Food Truck Voyage: History Meets Hunger

Jonathan A
Updated
Critical Thinking & Problem Solving
Effective Communication
Content Expertise
Collaboration
Academic Mindset
1-pager

Purpose

Students investigate how one food truck dish tells a story of global exchange, regional geography, and economic decision-making, then use that learning to make and defend real menu and sourcing choices. Through research, mapping, critique, and public presentation, they create a cargo manifest, pamphlet, Sutori timeline, photo essay, or similar product that explains where ingredients come from, why they grow in certain places, and how sustainability and audience shape a food business. The experience builds content knowledge alongside collaboration, communication, and problem-solving as students prepare for Food Truck Day with families, school leaders, and local food professionals.

Learning goals

Students will explain how a single dish reveals connections among historical trade, geographic growing conditions, and economic decision-making by tracing ingredient origins, mapping movement, and defending sourcing choices. They will analyze how climate, soil, scarcity, demand, and sustainability influence what a food truck sells, how it produces it, and who it serves. Students will collaborate to create and revise a public-facing product such as a Cargo Manifest, Sutori timeline, photo essay, pamphlet, or truck wrap that communicates their research clearly to families, staff, and community partners.
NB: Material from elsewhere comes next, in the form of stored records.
{"formula": "an isolated pair of neutral Zn and Y atoms", "case": "lowest electronic state found, classical scattering by the repulsive part of the potential, by centre-of-mass energy", "xc": "scalar-relativistic MP2", "remark": "not checked against measurements; less sure, as one determinant describes the pair poorly", "momentum-transfer cross section (at 100 eV) [Å²]": 4.08, "momentum-transfer cross section (at 300 eV) [Å²]": 2.50, "momentum-transfer cross section (at 1000 eV) [Å²]": 1.39, "momentum-transfer cross section (at 3000 eV) [Å²]": 0.740}
{"formula": "(101)-oriented ZrAl3 surface", "sg": "I4/mmm", "case": "outer planes as cut: Al/Al/Al/Zr at depths of 0.0/0.5/1.0/1.5 Å, axes: 4.0 × 4.0 × 17.3 Å", "xc": "rev-vdW-DF2", "remark": "not checked against measurements", "surface energy (at mid-range chemical potentials) [J/m²]": 1.92, "surface energy (Al-poor limit) [J/m²]": 1.96, "surface energy (Al-rich limit) [J/m²]": 1.88}
{"formula": "the gas-phase dissociative electron attachment e⁻ + NiO(OH) → NiO + OH⁻", "xc": "PBE0-D3(BJ)//ωB97X-D3(BJ)", "remark": "not checked against measurements", "thermochemical threshold energy at 0 K [eV]": 1.92}
{"formula": "Al", "sg": "Fm-3m", "case": "brittle cleavage along a (111) sheet of Pd solutes occupying Al lattice sites, palladium sheet concentration 3.63/nm², equivalent to 1 in every 4 primitive planar cells, neutral supercell, split at an interlayer distance of 2.30 Å", "xc": "r2SCAN", "remark": "not checked against measurements", "relaxed work of separation (both faces together) [J/m²]": 1.837}
{"formula": "β-Si3N4", "case": "pair made of the N vacancy and a Ti substitutional on Si, charge -3, spin 1, on the N site with 3 Si at a mean 1.74 Å, about Cs symmetry, nucleus: Si with 4 N at 1.66 to 1.76 Å, 3.3 Å from the atom with the most spin", "xc": "r²SCAN on HSE06 geometries", "remark": "the ground state is unsure; the isotropic part lacks core polarization", "isotropic ²⁹Si hyperfine coupling a [MHz]": -13.7, "axial ²⁹Si hyperfine coupling b (A∥ = a + 2b) [MHz]": -0.87}
{"formula": "gas-phase dissociation Ru(CO)2(PMe3) → Ru(CO)2 + PMe3", "xc": "B2GP-PLYP-D3(BJ)//ωB97X-D3(BJ)", "remark": "not checked against measurements", "bond dissociation energy at 0 K [eV]": 2.15}
{"formula": "wurtzite CdSe", "sg": "P6_3mc", "case": "Sb substitutional on Cd", "xc": "r²SCAN+rVV10", "Bader charge of the Sb atom (defect charge +2) [e]": 1.10, "Bader charge of the Sb atom (defect charge +1) [e]": 1.03}
{"formula": "amorphous SiO2 surface with an OH density of 4.1 nm⁻²", "case": "butylsilane adsorbed, simulation cell cross-section 1.45 nm²", "xc": "HSE06-D3(BJ)//r²SCAN+rVV10", "remark": "not checked against measurements; one patch of a glass that a learned potential made; the slab has a lower form", "molecular adsorption energy (negative if bound) [eV]": -0.83}
{"formula": "amorphous InGaZnO4 (cooled at 270 K/ps)", "case": "Zn atom (bonded to 4 O; 2.40 Å from the defect) at interstitial H (charge -1; as a hydroxyl; nearest metals Zn at 2.4 Å, Ga at 2.4 Å, Ga at 2.5 Å, In at 2.7 Å and Zn at 2.7 Å)", "xc": "HSE06 on r²SCAN geometries", "remark": "such values missed their lab check; a learned potential made the glass; the structure isn't a minimum in HSE06; it may ionize in a larger cell; metals trap two of the electrons, and in HSE06 such forms are almost never as stable as charge +1", "quadrupole coupling C_Q of ⁶⁷Zn [MHz]": -15.4}
{"formula": "hydroxylated monoclinic HfO2(001), with 7.6 bridging OH per nm²", "case": "band of the bend of OH bonded to two Hf (the 3rd highest in wavenumber of 3 such; 3 modes per cell) at the reacting site before the step O-H* + HfCl4 → O-HfCl3* + HCl, 1.1 nm² cell", "xc": "rev-vdW-DF2", "remark": "not checked against measurements; less sure, as it couples to atoms that were held", "infrared intensity (per cell, field normal to the surface) [km/mol]": 35}
{"formula": "Si-substituted anatase TiO2 (4 Si on Ti sites per 8 formula units)", "case": "stress-free P2221 structure, one SQS configuration, indexed on the ideal anatase cell with a ≤ b, 0 K single-domain value at constant strain", "xc": "PBEsol", "remark": "the same calculation in r2SCAN+rVV10 missed its lab check", "permittivity between fields of ±1 MV/cm (along b)": 21.9, "polarization induced by 1 MV/cm (along b) [μC/cm²]": 1.85, "energy density stored at 1 MV/cm (along b) [J/cm³]": 0.93}
{"formula": "fcc Al(111) under a thin melt-quenched Al2O3 layer", "case": "layer of 50 atoms per nm², mean of 2 samples, 111 Å² surface cell", "xc": "r²SCAN + Boltzmann transport", "remark": "this method missed its lab check; a learned potential made the layer", "diffuseness 1 - p of electron scattering (share of drift momentum lost, 0 if specular)": 0.822, "added resistivity times thickness per surface of a thick film [μΩ cm nm]": 7.78}
{"formula": "C at the Cu(111)/Ta-terminated rock-salt TaN(111) coincidence interface", "case": "site of lowest segregation energy, one solute atom per 0.72 nm², near-coincidence match of 13:9 surface cells, in-plane rotation 13.9°, misfit accommodated by straining TaN -2.3% and -2.3%", "xc": "r2SCAN", "remark": "an idealized interface, with no sites tried inside the TaN; the partner has distorted", "shortest C-Cu distance from the solute [Å]": 1.93, "shortest C-Ta distance from the solute [Å]": 2.09, "Bader charge of the C solute [e]": -1.45, "Voronoi volume of the C solute [Å³]": 9.0}
{"formula": "SrCu2As2", "sg": "I4/mmm", "case": "geometry optimized at the r²SCAN level", "xc": "r²SCAN + SOC + Boltzmann transport with a constant relaxation time", "remark": "the same calculation in r2SCAN missed its lab check on Hall coefficients for a constant mean free path", "ordinary weak-field Hall coefficient at 295 K (negative if electron-like) (field along a) [×10⁻¹⁰ m³/C]": 7.68, "ordinary weak-field Hall coefficient at 295 K (negative if electron-like) (field along c) [×10⁻¹⁰ m³/C]": 0.977, "ordinary weak-field Hall coefficient at 295 K (negative if electron-like) (averaged over directions) [×10⁻¹⁰ m³/C]": 5.45}
{"formula": "the reaction Al(acac)(CH3)2* → Al(CH3)2* + acac* on Ru(0001)", "case": "acac: acetylacetonate", "xc": "harmonic transition-state theory on r²SCAN+rVV10//rev-vdW-DF2", "remark": "the same calculation in rev-vdW-DF2 missed its lab check on barriers; a pose with a barely broken bond is lower; only an estimate, as no saddle converged; further bonds break past the saddle", "log10 of the forward rate constant in s⁻¹ (200 °C)": 1.9, "log10 of the forward rate constant in s⁻¹ (300 °C)": 4.2, "log10 of the forward rate constant in s⁻¹ (400 °C)": 5.7}
{"formula": "Pt", "sg": "Fm-3m", "case": "freestanding 1.8 nm thick membrane with (110) surface orientation, made, [1-10] transport, 13 ML slab, 300 K", "xc": "PBEsol", "remark": "not checked against measurements", "ballistic conductance per width (Fermi level shifted by -0.2 eV) [G₀/nm]": 41.3, "ballistic conductance per width (Fermi level shifted by -0.1 eV) [G₀/nm]": 44.6, "ballistic conductance per width (Fermi level shifted by +0.1 eV) [G₀/nm]": 38.4, "ballistic conductance per width (Fermi level shifted by +0.2 eV) [G₀/nm]": 32.8}
{"formula": "Co(tmeda) adsorbed on Si-terminated CoSi2(111) precovered with 2.7 Co per nm²", "case": "1.12 nm² cell, tmeda: tetramethylethylenediamine", "xc": "optB88-vdW//rev-vdW-DF2", "remark": "the same calculation in rev-vdW-DF2 missed its lab check on clean surfaces", "formation energy (against Co(s), CH4(g), NH3(g) and H2(g)) [eV]": 3.39, "change in adsorption energy from the clean surface (positive if weaker) [eV]": -0.26}
{"formula": "amorphous InGaZnO_x (In/Ga/Zn molar ratio 10/1/1)", "case": "O atom (neighbours Ga at 1.84 Å (which has 4 O), In at 2.08 Å (5 O), In at 2.13 Å (5 O)), quenched structure 1, no defects, broadening of 1 eV, energy axis shifted so the ZnO peak matches experiment", "xc": "r²SCAN with a full core hole", "remark": "not checked against measurements; a learned potential made the glass", "peak cross-section of the O K-edge absorption (1st of 2 peaks) [Mb]": 1.03, "peak cross-section of the O K-edge absorption (2nd of 2 peaks) [Mb]": 0.68}
{"formula": "adsorbed atomic aluminum on Al/Ni-terminated NiAl(110)", "case": "cell cross-section 0.94 nm^2", "xc": "r²SCAN+rVV10//rev-vdW-DF2", "remark": "not checked against measurements; at best metastable in rev-vdW-DF2", "mean formation energy per adsorbate (14.9 per nm², against Al(s)) [eV]": -0.23}
{"formula": "the gas-phase dissociative electron attachment e⁻ + RuBr2 → RuBr + Br⁻", "xc": "ωB97M-V//ωB97X-D3(BJ)", "remark": "not checked against measurements", "thermochemical threshold energy at 0 K [eV]": -0.14}
{"formula": "gas-phase dissociation Sn(O)Me2⁻ → Sn(O)Me⁻ + CH3", "xc": "ωB97M-V//ωB97X-D3(BJ)", "remark": "not checked against measurements", "dissociation energy at 0 K [eV]": 1.32}
{"formula": "aqueous-phase scission of the silicon–nitrogen bond in Si(NH2)3-NHCH3 (a molecular model for SiCN) by H3PO4", "case": "explicit solvation by 3 further H2O, 1 mol dm⁻³ etchant, by an associative mechanism", "xc": "ωB97M-V/C-PCM//B3LYP-D4", "remark": "this method missed its lab check; the change with temperature is unreliable; probably overstates the barrier, as another protonated group would leave first; ωB97M-V's Si-N barriers are far below those from measured etch rates", "log10 of the Eyring rate per bond in s⁻¹ (80 °C, 1 mol/L of etchant)": 5.0, "log10 of the Eyring rate per bond in s⁻¹ (160 °C, 1 mol/L of etchant)": 6.5}
{"formula": "the aqueous equilibrium [Au(H2O)2]⁺ + S2O3²⁻ ⇌ [Au(S2O3)(H2O)]⁻ + H2O", "case": "ligand, in any protonation state: thiosulfate", "xc": "DLPNO-CCSD(T)/CBS//B3LYP-D4 plus ωB97M-V/SMD solvation with no outer waters", "remark": "the same calculation in ωB97M-V/SMD missed its lab check; the method's mean absolute error on like measurements is 9.5 log units", "log10 of the binding constant at 25 °C": 28.8}
{"formula": "dimerized Ge(100) (2×1) with a monolayer of H, one on each dimer atom", "case": "surface Ge atom (bonded to 3 Ge, and to Mo of the adsorbate; level with the adsorbate-free surface's top heavy atom) beside the adsorbed product of the step Ge-H* + MoO2Cl2 → Ge-MoO2Cl* + HCl, at a coverage of 0.78/nm²", "xc": "PBEsol ΔSCF on r²SCAN+rVV10 geometries", "remark": "its lab check passed, but had no case like this; a 3p hole stands in for the 3d one; the product may have lower forms", "core-level Ge 3d5/2 binding energy (from the vacuum level of the adsorbate-free surface, calibrated to one measured line) [eV]": 33.66, "core-level Ge 3d5/2 binding-energy shift (relative to the substrate's own line) [eV]": -0.04}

They will strengthen critical thinking, communication, and reflection by responding to feedback, presenting at a practice exhibition and Food Truck Day, and discussing real-world food system challenges with a chef or food truck owner.

Competencies
  • Critical Thinking & Problem Solving - Students consider a variety of innovative approaches to address and understand complex questions that are authentic and important to their communities.
  • Effective Communication - Students practice listening to understand, communicating with empathy, and share their learning through exhibiting, presenting and reflecting on their work.
  • Content Expertise - Students develop key competencies, skills, and dispositions with ample opportunities to apply knowledge and engage in work that matters to them.
  • Collaboration - Students co-design projects with peers, exercise shared-decision making, strengthen relational agency, resolve conflict, and assume leadership roles.
  • Academic Mindset - Students establish a sense of place, identity, and belonging to increase self-efficacy while engaging in critical reflection and action.

Products

Students create a sequence of public-facing artifacts: quick launch products like a family dish story card or ingredient clue card, a “Story of a Dish” draft, and a research portfolio with notes, maps, and sourcing evidence. The final product is a choice-based showcase: a Cargo Manifest, Global Guest Pamphlet, Sutori timeline/photo essay, Digital Dispatch map, infographic truck wrap, Ethical Sourcing Portfolio, Supply Chain Storyboard, Trade Route board game, or Investor Pitch Deck. Every final product must include a migration map, climate profile, sustainability stake, and 3-question economic defense tied to the team’s featured dish. These products are presented at Food Truck Day and refined after a practice exhibition using peer, staff, and community-partner feedback.

Launch

Open with a “Mystery Plate Challenge” by revealing one popular food truck dish and placing its key ingredients in sealed bags or photo cards around the room; in teams, students sort where each ingredient likely came from, then build a giant world map with string to show possible routes to their plate. Bring in a local chef, food truck owner, or coffee roaster for a short provocation about where ingredients really come from, how sourcing choices affect cost and the environment, and what customers care about. End with a tasting, smell station, or image gallery of global dishes plus the driving question, then have students choose one dish to investigate and begin a quick notice/wonder protocol that will launch their Cargo Manifest, pamphlet, Sutori timeline, or photo essay.

Exhibition

Host a Food Truck Day where teams display their truck, Cargo Manifest, and chosen final product—such as a pamphlet, Sutori timeline, photo essay, storyboard, or pitch deck—to families, administrators, classmates, and local food makers. Invite a chef or food truck owner to serve as a featured guest and ask students questions about ingredient origins, climate needs, sustainability choices, and their 3-question economic defense. Set up each station like a market booth with a visual migration map, climate profile, and sourcing statement so visitors can interact with the work and leave feedback. End with a short showcase circle or awards walk where students name one insight about how global trade, geography, and economics shaped their dish.